Through its influential small grants program, the Weidenbaum Center has historically supported faculty research in the departments of Political Science, Economics, and Sociology. Continuing that support underpins Reeves’ plans for expanding the Center’s presence both on campus and with external partners.
“I want to make sure that people around the university – all around the Danforth campus and Med School too – know that the Weidenbaum Center can help connect them to social scientists who can be essential partners in their research endeavors,” Reeves said.
According to Reeves, these kinds of interdisciplinary partnerships have become especially critical with the advent of big data and data science – areas where social scientists, engineers, and public health experts alike have leveraged new technology for big breakthroughs. “Public health is a social science,” Reeves noted. “In a university, disciplinary silos can build up. But the Weidenbaum Center can enable productive and long-lasting connections.”
Reeves also sees interdisciplinary work facilitated by the Weidenbaum Center as an opportunity to answer Chancellor Martin’s call to be “in St.
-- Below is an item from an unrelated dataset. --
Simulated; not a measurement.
{"formula": "K2PdH2F8", "space_group": "P2_1/c", "property": "electric field gradients and quadrupole couplings", "method": {"name": "r²SCAN", "program": "dft", "known_error": "In our tests on 74 crystals, 83 quadrupole couplings of various elements lay typically 10% from the measured ones, and within 25% four times in five, though small ones can be far off."}, "notes": ["The gradients are for atoms at rest. Vzz is the tensor's principal value of largest size. A coupling is the size of eQVzz/h, for the isotope's tabulated quadrupole moment Q (Stone, IAEA, INDC(NDS)-0833, 2021). A site's number counts its element's sites in the structure's order.", "Our tests had no ²H.", "The remaining notes are on the crystal's structure and ground state.", "In our tests on compounds of Rh, Ir, Pd, Pt or Au with oxygen or a halogen, the gap in r²SCAN was typically 30 to 50% narrower than HSE06's, which may itself be too wide."], "values": {"sites": {"K": {"Vzz_1e21_V_per_m2": -1.18, "asymmetry": 0.37, "Vzz_axis": "at 34° to its shortest bond (to F)", "isotope": "39K", "quadrupole_coupling_size_MHz": 1.72, "highest_NQR_line_MHz": 0.88}, "Pd": {"Vzz_1e21_V_per_m2": null}, "H": {"Vzz_1e21_V_per_m2": 3.19, "asymmetry": 0.02, "isotope": "2H", "quadrupole_coupling_size_MHz": 0.22, "highest_NQR_line_MHz": 0.166}, "F1": {"Vzz_1e21_V_per_m2": 18.7, "asymmetry": 0.28}, "F2": {"Vzz_1e21_V_per_m2": 22.2, "asymmetry": 0.05}, "F3": {"Vzz_1e21_V_per_m2": 22.5, "asymmetry": 0.07}, "F4": {"Vzz_1e21_V_per_m2": 20.6, "asymmetry": 0.03}}}, "structure": {"cell": {"a": 5.349, "b": 7.942, "c": 8.519, "beta": 92.38}, "sites": [["K", "4e", 0.427, 0.1877, 0.7165], ["Pd", "2a", 0, 0, 0], ["H", "4e", 0.1439, 0.6609, 0.0495], ["F", "4e", 0.0922, 0.2318, 0.9665], ["F", "4e", 0.1727, 0.0035, 0.2014], ["F", "4e", 0.2969, 0.5713, 0.4026], ["F", "4e", 0.3019, 0.6034, 0.0569]], "relaxed_in": "r²SCAN", "starting_structure": "a guess, made by putting other elements into another crystal's structure, and relaxing or resizing it with learned potentials"}, "ground_state": {"method": "r²SCAN", "program": "dft", "energy_above_hull_meV_per_atom": 0, "magnetic_order": "none"}, "notes_on_the_results": {"notes": ["In 10²¹ V/m², Vzz comes out as +6.3 (asymmetry 0.11) at Pd. That isn't given as a value, since it's what is left of large parts that cancel, on which our codes have disagreed."]}, "run_times": {"this_property": ["r²SCAN single point with electric field gradients (26 atoms, 112 k-points): 8 s on 16 vCPUs (AMD EPYC)."]}}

Louis, for St. Louis.” Drawing from his own experience as a researcher with the Center and as a professor of introductory political science courses, Reeves sees increased community involvement as essential to the Weidenbaum Center’s next chapter.
During the 2016 election, Reeves and his students participated in a national study where students went to randomly selected precincts in St. Louis County to gather data on how long people had to wait to vote and any other technical issues that might affect polling place conditions. For Reeves, this experience is a prime example of how academic research can productively combine with community engagement.
“It was public policy, it was based in the community, it resulted in a number of academic papers that were published, and I think for a lot of students, it was a pretty cool experience,” Reeves recalled. And he wants to see a lot more experiences like it, particularly more ways for WashU students to engage directly with public policy.
“A lot of our researchers are doing cutting-edge work that has major implications for how local governments are run, including things like how to run elections, encourage civic engagement, and promote best practices in policing and employment,” Reeves said. “We're here in a major American city in a region where we can learn from the challenges that local public policy officials are facing, but we can also be a source of information and communication. This confluence of factors sets up incredible opportunities.”
Alongside his goals and aspirations as the new leader of the Weidenbaum Center, Reeves will also continue his own research on presidential politics. Mirroring his positive view of the Center’s future as an engaged community partner and interdisciplinary research hub, Reeves’ forthcoming book, No Blank Check: The Origins and Consequences of Public Antipathy towards Presidential Power, coauthored by Jon C. Rogowski, reveals surprisingly positive insights into the behavior of American citizens and the future of American democracy.
“There's a media narrative that partisans will do or believe whatever their leaders tell them to do or say,” Reeves said. “But our research presents a more optimistic view of the American public. We find that American voters, even accounting for partisanship, are nervous about the use of unilateral political power. We should not take democracy for granted, but our research does show that Americans hold core values that can help sustain democracy.”